### Required work
For the entries below, print exactly the lines between the line holding "CaSe₄Y₂ (110), Imma, 8.7" and the line holding "functional: r2SCAN", inclusive, and nothing else.

### Records for processing
{"formula": "Au₂BaO₂", "sg": "Fddd", "case": "substitutional La on the Ba site (La_{Ba}), 1/6 substitution", "xc": "HSE06", "substitution energy [eV]": 0.20}
{"formula": "Ca₅SrSe₆", "sg": "C2/m", "case": "substitutional Cl on the Se site (Cl_{Se}) (site 1 of 2), 1/18 substitution", "xc": "LDA", "remark": "doubtful: it includes the strain energy of another functional's geometry", "substitution energy [eV]": -0.02}
{"formula": "MoHf₃C₄", "sg": "P-1", "case": "substitutional N on the C site (N_{C}) (next to 5 Hf and 1 Mo), 1/16 substitution", "xc": "r2SCAN", "remark": "doubtful", "substitution energy [eV]": -1.79}
{"formula": "BiSn₇Ni₆", "sg": "Pm", "case": "substitutional Pb on the Sn site (Pb_{Sn}) (site 5 of 7), 1/14 substitution", "xc": "AM05", "remark": "doubtful: it includes the strain energy of another functional's geometry", "substitution energy [eV]": 0.71}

DFT results

crystal, space group, case, functional, remark, result
RuAl, Pm-3m, "unsupported nanowire of diameter 0.58 nm with its axis along [100], made, Al3Ru3 per period, 6 atoms in total", RPBE on rescaled r2SCAN geometries, -, DOS at E_F 1.04 states/(eV atom)
amorphous Pt2Si, -, melt-quenched, r2SCAN on PBEsol geometries, "even the perfect host changes shape in PBEsol, so it may not keep this structure; a learned potential made the glass", density of states at the Fermi energy N(E_F) 0.32 states/(eV atom); energy above the I4/mmm crystal 0.216 eV/atom
amorphous Cu65C35, -, melt-quenched, DFT-PBEsol, some light atoms bonded to each other; not fully relaxed; a learned potential made the glass, density of states at the Fermi energy N(E_F) 0.21 states/(eV atom)
CoSi, P2_13, "randomly distributed substitutional P on Si sites, Si-site fraction 12%, overall site fraction 6.2/100", DFT-PBEsol, -, DOS at E_F 0.30 states/(eV atom)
Simulation summary

Mo2VC (molybdenum vanadium carbide) (P63/mmc, hexagonal), cell parameters taken from Ti2VC / hybrid DFT (HSE06) / total magnetic moment per atom 0.25 μB/atom
Zr2PbGeS6Se2 (Cm, monoclinic), under biaxial strain of +0.5% in the (100) plane / r²SCAN+D3(BJ) / calculated energy gap 0.73 eV
MnSiO3 (Pmma) / r²SCAN+rVV10 (remark: not the ground state) / mean atomic volume 11.7 Å³/atom [measured: MnSiO3 (P-1): volume = 11.60 Å³/atom (diffraction)]
RbTaF6 (rubidium tantalum fluoride) (Fm-3m, cubic) / DFT (r2SCAN) / ΔEf -3.50 eV per atom
Cs2CaH2F2 (I4/mmm, tetragonal) / DFT (LDA) / electron effective mass 0.57 m₀
CoSr2I6 (cobalt strontium iodide) (C2/m, monoclinic) / hybrid DFT (HSE06) / largest single-site spin moment (m_max) 2.675 Bohr magnetons
AgSc3As2Se2 (P-4m2, tetragonal) / DFT (r2SCAN) (remark: without LO-TO splitting) / top zone-centre optical mode 290 cm⁻¹
wurtzite MgSe / HSE12 / calculated energy gap 3.98 eV [measured: MgSe (zincblende, F-43m): band gap = 4.0 eV]
Ti2IrRh intermetallic (Fm-3m, cubic) / r²SCAN+D3(BJ)-ATM / ΔEf -0.85 eV per atom
LaYPtZn intermetallic (Amm2, orthorhombic) / PET-MAD-S 1.6 (machine-learned potential) / Voigt–Reuss–Hill shear modulus 21.31 GPa / Hill-averaged Young's modulus 57.61 GPa / Poisson's ratio (Voigt–Reuss–Hill average) 0.351 / polycrystalline longitudinal sound velocity 3.348 km/s / aggregate shear-wave velocity VS 1.602 km/s / Debye temperature derived from elastic moduli 184.9 K
Ti2MoAl5 intermetallic (Pmmm, orthorhombic) / DFT-PBEsol / mean density of states in a window of roughly ±0.2 eV centred on EF 0.626 states/eV per atom / Voigt–Reuss–Hill shear modulus 72.51 GPa / Hill-averaged Young's modulus 183.4 GPa / Poisson's ratio (Voigt–Reuss–Hill average) 0.264 / polycrystalline longitudinal sound velocity 7.158 km/s / aggregate shear-wave velocity VS 4.051 km/s
Cd4STe3 (R3m, rhombohedral) / PET-OMat-S (machine-learned potential) / average lattice thermal conductivity at room temperature 2.984 W/m·K / in-plane (⊥ c) lattice thermal conductivity at room temperature 3.153 W/m·K / c-axis lattice thermal conductivity at room temperature 2.648 W/m·K / orientation-averaged phonon thermal conductivity at room temperature for isotopically pure material 3.013 W/m·K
Compound, Space group, System, experiment, Theory, Theoretical bandgap [eV]
LaSc4Ni5, P4/mmm, -, -, DFT (PBEsol), 0.0
tetragonal O₃SrTi, I4/mcm, -, "band gap 3.26 eV (perovskite, single crystal, 3 K, optical absorption)", HSE06 hybrid DFT, 3.4
MgYRh4Sb2, R-3m, "(11-20) surface, 8.9 Å film", -, HSE06 hybrid DFT, 0.0
Bi₂CuO₄ (100), I4/mmm, 5.9 Å thick layer, bulk Bi2CuO4 (P4/ncc): optical gap 1.76 eV (UV-vis absorption edge), HSE06 hybrid DFT, 0.0
InBP2, R3m, "(11-20) surface, 3.6 Å film", -, HISS, 1.8
Ca₅Se₆Sr, P6̄2m, -, -, r2SCAN meta-GGA, 2.1
WSnS4, C2/m, -, -, DFT-LDA, 0.0
Ca₆HfS₂Se₆, I4/mmm, -, -, LAK, 2.5
Ag₂Au₆InSb, C2, -, -, optB86b-vdW, 0.0
Hf₄Se₃Te, C2, -, -, HSE06 hybrid DFT, 0.0
Cs2GeBr6, Fm-3m, -, -, HSE06 hybrid DFT, 2.2
BiLa₂N (100), P4/nmm, 9.5 Å thick layer, -, HSE06 hybrid DFT, 0.9
SnYbZn (101̄0), P6₃mc, 15.9 Å thick layer, "bulk SnYbZn (P63mc): band gap 0 eV (metallic, no gap)", HSE06 hybrid DFT, 0.0
AuNb₂Ta₃, P4/mmm, -, -, r2SCAN+SOC, 0.0
C₅HfTi₄ (110), I4/mmm, 8.7 Å thick layer, -, r2SCAN+rVV10, 0.0
CaSe₄Y₂ (110), Imma, 8.7 Å thick layer, -, r2SCAN meta-GGA, 2.0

Calculated properties

polar orthorhombic (Pca21) ZrO2 with Ca on 3.12% of the cation sites and compensating vacancies on 1.56% of the O sites, (111) film, +1% biaxial strain, one Zr31CaO63 SQS
functional: PBEsol
remark: not checked against measurements
a lattice parameter: 5.281 Å
b: 5.076 Å
unit-cell parameter c: 5.104 Å

titanium tin carbide MAX phase
functional: r2SCAN
unit-cell parameter a: 3.165 Å
c-axis length: 13.729 Å
experiment: a = 3.164, c = 13.69 Å (211 MAX phase, hexagonal, powder, 300 K, synchrotron XRD)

Calculated properties

Al4 As1 Cu3 S6 (R3, no. 146) | DFT-r2SCAN | volume 19.0 A^3/atom
Al4Ge3O12 (I222) | DFT-r2SCAN | bulk modulus B 176 GPa
Au1 Lu1 O2 (P6₃/mmc, no. 194) | DFT-r2SCAN | r2SCAN high-frequency relative permittivity 5.44
Si3 Zr2(110) surface (Pmma, no. 51) | DFT-r2SCAN | surface energy 1.68 J/m^2
Fe11 Ge12 Mn9 (Amm2, no. 38) | DFT-r2SCAN | site magnetic moment (max.) 3.47 μB | μ_0M 1.49 T | Fermi-level spin polarization magnitude 32 % | magnetic energy difference ΔE = E_other − E_FM (lowest-energy other order) 13 meV per magnetic atom
Cs2 Mg1 Se2 (Ibam, no. 72) | r²SCAN+rVV10 | volumetric mass density 4.07 g/cc | decomposition energy (negative if stable) -33 meV atom⁻¹ | atomisation energy per atom 3.25 eV atom⁻¹
Cr2Mo3O12 (Pbcn), (100) surface, slab: large | the study of adsorption in HSE06 (starting from r²SCAN's structures) | HSE06 adsorption energy of F 1.31 eV
Al1 F6 Sc1(100) surface (Fm3̄m, no. 225) | DFT-r2SCAN | surface energy 0.77 J/m^2
Ge1 Pt2 Sb1 (Pmmn, no. 59) | DFT-r2SCAN | calculated E_gap 0.00 eV
Ca2SeS (P3m1), (01-16) surface | r²SCAN+rVV10 (remark: may be polar) | surface energy 0.85 J/m^2
Mo6 N21 Ti13 (P3̄1m, no. 162) | DFT-r2SCAN | bulk modulus B 275 GPa
Ge1 I2 Sr3(001) surface (C2/m, no. 12), slab: large | the study of adsorption in HSE06 (starting from r²SCAN+rVV10's structures) | energy of adsorption of CO from the Heyd–Scuseria–Ernzerhof (HSE06) functional -0.47 eV
Al1 Ca3 Li4 N6 P1 (Cm, no. 8) | DFT-r2SCAN | volumetric mass density 2.81 g/cc | decomposition energy (negative if stable) 9 meV atom⁻¹ | atomisation energy per atom 4.30 eV atom⁻¹
half-Heusler NbIrSn, no spin | DFT-r2SCAN | formation energy from the elements -0.65 eV atom⁻¹
Br2 S1 Si1(100) surface (C2/c, no. 15) | DFT-r2SCAN | surface energy 0.02 J/m^2
K1 N3 Th2 (P3̄m1, no. 164) | DFT-r2SCAN | volume 19.1 A^3/atom
Ge1 Sc6 Te5 (C2/m, no. 12) | r²SCAN+rVV10 | volume 24.6 A^3/atom
Mg4 S5 Zn1 (P2₁, no. 4) | HISS | calculated bandgap energy E_g from HISS 4.90 eV | calculated E_g^dir − E_g (HISS) 0.00 eV
CdSnO2(OH)2 (C2/m) | r²SCAN+rVV10 | volume 11.1 A^3/atom
Be4 H2 Mg3 P4 (R3̄m, no. 166) | DFT-r2SCAN | shear modulus G 59 GPa | Young's modulus 144 GPa
Au3 Li1 (I4/mmm, no. 139) | DFT-r2SCAN | shear modulus G 36 GPa | Young's modulus 98 GPa
kotulskite (PdTe) (P63/mmc) | DFT-r2SCAN | formation energy from the elements -0.35 eV atom⁻¹ [observed: formation enthalpy = -9 kcal/mol (298 K)]
Co3 O24 V8 (P1̄, no. 2) | r²SCAN+U | bulk modulus B 51 GPa
Be1 Ni3 Si2 (P2₁2₁2₁, no. 19) | DFT-r2SCAN | total magnetic moment per atom 0.00 μB per atom
chalcopyrite zinc silicon nitride | DD-RSH-CAM with spin-orbit coupling | offset of the lowest direct gap above the band gap calculated with DD-RSH-CAM 0.22 eV
B2 Fe4 I1 La3 Si2 (I4̄m2, no. 119) | DFT-r2SCAN | volumetric mass density 6.11 g/cc | decomposition energy (negative if stable) 178 meV atom⁻¹ | atomisation energy per atom 4.93 eV atom⁻¹ | DOS at the Fermi level 0.63 per eV per atom
Au4 Ge3 P5 (Pc, no. 7) | DFT-r2SCAN | volumetric mass density 8.16 g/cc | decomposition energy (negative if stable) 16 meV atom⁻¹ | atomisation energy per atom 3.68 eV atom⁻¹ | DOS at the Fermi level 0.17 per eV per atom
Ga2 Hf6 N5 Y4(001) surface (C2/m, no. 12) | DFT-PBEsol | surface energy 1.48 J/m^2
zinc metaborate (ZnB₂O₄) (I4̄, no. 82) | DFT-HSE06 | calculated E_gap 6.94 eV
O4 Pd1 Rh1(102̄) surface (P2/m, no. 10) | DFT-r2SCAN | surface energy 1.43 J/m^2
Na2 Si5 Zn1(110) surface (I4̄2d, no. 122), against: TiO2 | r²SCAN+rVV10 (remark: the crystal distorts in a learned potential) | ionization potential (semilocal DFT) 3.34 eV | electron affinity E_ea calculated with a semilocal XC functional 2.80 eV
SrBi2Se4 (R-3m) | vdW-DF-cx | total magnetic moment per atom 0.00 μB per atom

According to HSE06 ΔSCF on r2SCAN+rVV10 geometries, a surface Hf atom (bonded to 7 O; 1.5 Å below the adsorbate-free surface's top heavy atom) beside intact adsorbed SF6 on monoclinic HfO2(-111) hydroxylated to 2.3 bridged and 2.3 terminal OH groups/nm² (coverage = 0.76/nm2) (remark: its lab check passed, but had no case like this; its calibration, in a metal, may not carry over; less sure for a transition metal in a compound) has an E_B(Hf 4f7/2) (adsorbate-free surface E_vac = 0, calibrated to one experimental line) of 21.65 eV.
DFT results

With r2SCAN+U, we obtain for MoFeLaCaO$_6$ (Pc) an effective mass m$_n$* for electrons 4° away from the c axis of 3.5 m₀, an electron effective mass along b of 5.3 m₀ and a CB effective mass m$_e$* at 4° from the a* direction of 6.1 m₀.

With r2SCAN+rVV10, we obtain for BaN$_2$Br$_2$ (P-3m1) an effective mass of conduction electrons within the a–b plane of 3.9 m₀ and a m$_e$*[001] of 1.6 m₀.

With r2SCAN+rVV10, we obtain for C$_{15}$H$_{16}$O$_2$ (P2$_1$) an electron effective mass along b of 1.9 m₀ and an effective mass of electrons in the [101] direction of 4.8 m₀.

With DFT (r2SCAN), we obtain for V$_2$CoSe$_4$ (C2/m) an electron effective mass along b of 1.4 m₀, an electron effective mass m$_e$* at 4° from a of 2.1 m₀ and a m$_e$* (4° from c*) of 2.8 m₀.

With DFT (r2SCAN), we obtain for KSeO$_3$F (P-3m1) an effective mass of conduction electrons within the a–b plane of 0.72 m₀ and a m$_e$*[001] of 1.0 m₀.

With r2SCAN+rVV10, we obtain for PuSrTl$_2$Se$_4$ (P2/m) a m$_e$* at 2° from [10−1] of 6.2 m₀, an electron effective mass along b of 38 m₀ and a m$_e$* at 5° from [101] of 39 m₀.

Calculations on PuPmK$_2$Te$_4$ (P2/m) with r2SCAN+rVV10 yield an electron effective mass m$_e$* at 5° from a of 4.6 m₀, an electron effective mass along b of 23 m₀ and a m$_e$* (5° from c*) of 34 m₀.

With r2SCAN+rVV10, we obtain for AgCs$_2$ICl$_6$ (I4/mmm) an effective mass of conduction electrons within the a–b plane of 0.086 m₀.

Calculations on RhK$_2$H$_2$F$_8$ (P2$_1$/c) with DFT (r2SCAN) yield an effective electron mass in the a direction of 12 m₀.

With DFT (r2SCAN), we obtain for Ru$_2$Ge$_3$ (Pbcn) a m$_e$*[001] of 0.89 m₀, an effective electron mass in the a direction of 2.8 m₀ and an electron effective mass along b of 9.4 m₀.

Calculations on Cs$_2$ThB$_2$O$_6$ (R-3m) with DFT (r2SCAN) yield an effective mass of conduction electrons within the a–b plane of 0.97 m₀ and a m$_e$*[001] of 0.73 m₀.

Calculations on AcLaK$_2$Te$_4$ (P2/m) with r2SCAN+rVV10 yield an electron effective mass m$_e$* at 13° from a of 0.52 m₀, an electron effective mass along b of 0.58 m₀ and a m$_e$* (13° from c*) of 0.70 m₀.

With r2SCAN+U, we obtain for MgMn$_5$TiP$_6$O$_{24}$ (P1) a m$_e$* at 3° from [1−10] of 5.6 m₀ and a m$_e$* at 8° from [111] of 23 m₀.

With r2SCAN+rVV10, we obtain for UCe$_3$Tl$_3$S$_8$ (R-3m) an effective mass of conduction electrons within the a–b plane of 4.8 m₀ and a m$_e$*[001] of 35 m₀.

With r2SCAN+rVV10, we obtain for Rb2KTaSe4 (I-42m) an effective mass of conduction electrons within the a–b plane of 0.98 m₀ and a m$_e$*[001] of 1.1 m₀.

With DFT (r2SCAN), we obtain for SnK$_4$O$_3$ (Pbca) an electron effective mass along b of 0.79 m₀, an effective electron mass in the a direction of 0.99 m₀ and a m$_e$*[001] of 5.5 m₀.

### Worked solution
CaSe₄Y₂ (110), Imma, 8.7 Å thick layer, -, r2SCAN meta-GGA, 2.0

Calculated properties

polar orthorhombic (Pca21) ZrO2 with Ca on 3.12% of the cation sites and compensating vacancies on 1.56% of the O sites, (111) film, +1% biaxial strain, one Zr31CaO63 SQS
functional: PBEsol
remark: not checked against measurements
a lattice parameter: 5.281 Å
b: 5.076 Å
unit-cell parameter c: 5.104 Å

titanium tin carbide MAX phase
functional: r2SCAN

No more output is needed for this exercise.